Data engineering at Meta: High-Level Overview of the internal tech stack

What we call the data warehouse is Meta’s main data repository that is used for analytics. It is distinct from the live “graph database” (TAO) which is used for serving content to users in real time. It is a collection of millions of Hive tables, physically stored using an internal fork of ORC (which you can read more about here). Our exabyte-scale data warehouse (one exabyte is 1,000,000 terabytes) is so large that it cannot physically be stored in one single datacenter. Instead, data is spread across different geographical locations.

Since the warehouse is not physically located in one single region, it is split into “namespaces”. Namespaces correspond to both a physical (geographical) and logical partitioning of the warehouse: tables that correspond to a similar “theme” are grouped together in the same namespace, so that they can be used in the same queries efficiently, without having to transfer data across locations.

If there’s the need to use tables from two different namespaces in a query (eg: table1 in namespace A and table2 in namespace B), then we need to replicate data: either we can choose replicate table2 to namespace A, or we replicate table1 to namespace B. We can then run our query in the namespace where both tables exist. Data engineers can create these cross-namespace replicas in a few minutes through a web-based tool, and they will automatically be kept in sync.

While namespaces partition the entire warehouse, tables are also themselves partitioned. Almost all tables in the warehouse have a ds partition column (ds for datestamp in YYYY-MM-DD format), which is generally the date at which the data was generated. Tables can also have additional partition columns to improve efficiency, and each individual partition is stored in a separate file for fast indexing.

Data is only retained in Meta’s systems for the period of time needed to fulfill the purpose for which the data was collected.

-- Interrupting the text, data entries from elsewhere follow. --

Computed values

Formula	Space group	Case	Method	Formation energy [eV]
IrBa2NaO6	Fm-3m	neutral Vac_O, O-rich	DFT (r2SCAN)	0.8
Ti4CN3	Pm-3m	neutral Vac_N, N-rich	DFT (r2SCAN)	3.1
Ti11Mo5N15	P4mm	neutral N vacancy, N-rich	DFT (r2SCAN)	0.9
AcSr4AsSe4	P2_1/m	neutral Vac_Se, Se-rich	r2SCAN+rVV10	5.2
AgSmTe2	P2_1/c	neutral Vac_Te, Te-rich	r2SCAN+rVV10	1.9
Mn2Fe(CN)6	P-31m	neutral Mn vacancy, Mn-rich	DFT (r2SCAN)	4.5
Au4PtBa	P-6m2	neutral Vac_Pt, Pt-rich	DFT (r2SCAN)	0.5
Nb15MnLaBa7O48	P1	neutral Vac_O, O-rich	DFT (r2SCAN)	2.9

Tables in the warehouse almost always have finite retention, which means that partitions older than the table’s retention time (e.g. 90 days) will automatically either be archived (anonymized and moved to a cold storage service) or deleted.

All tables are associated with an oncall group, which defines which team owns this data, and who users should refer to if they encounter an issue or have a question on the data in that table.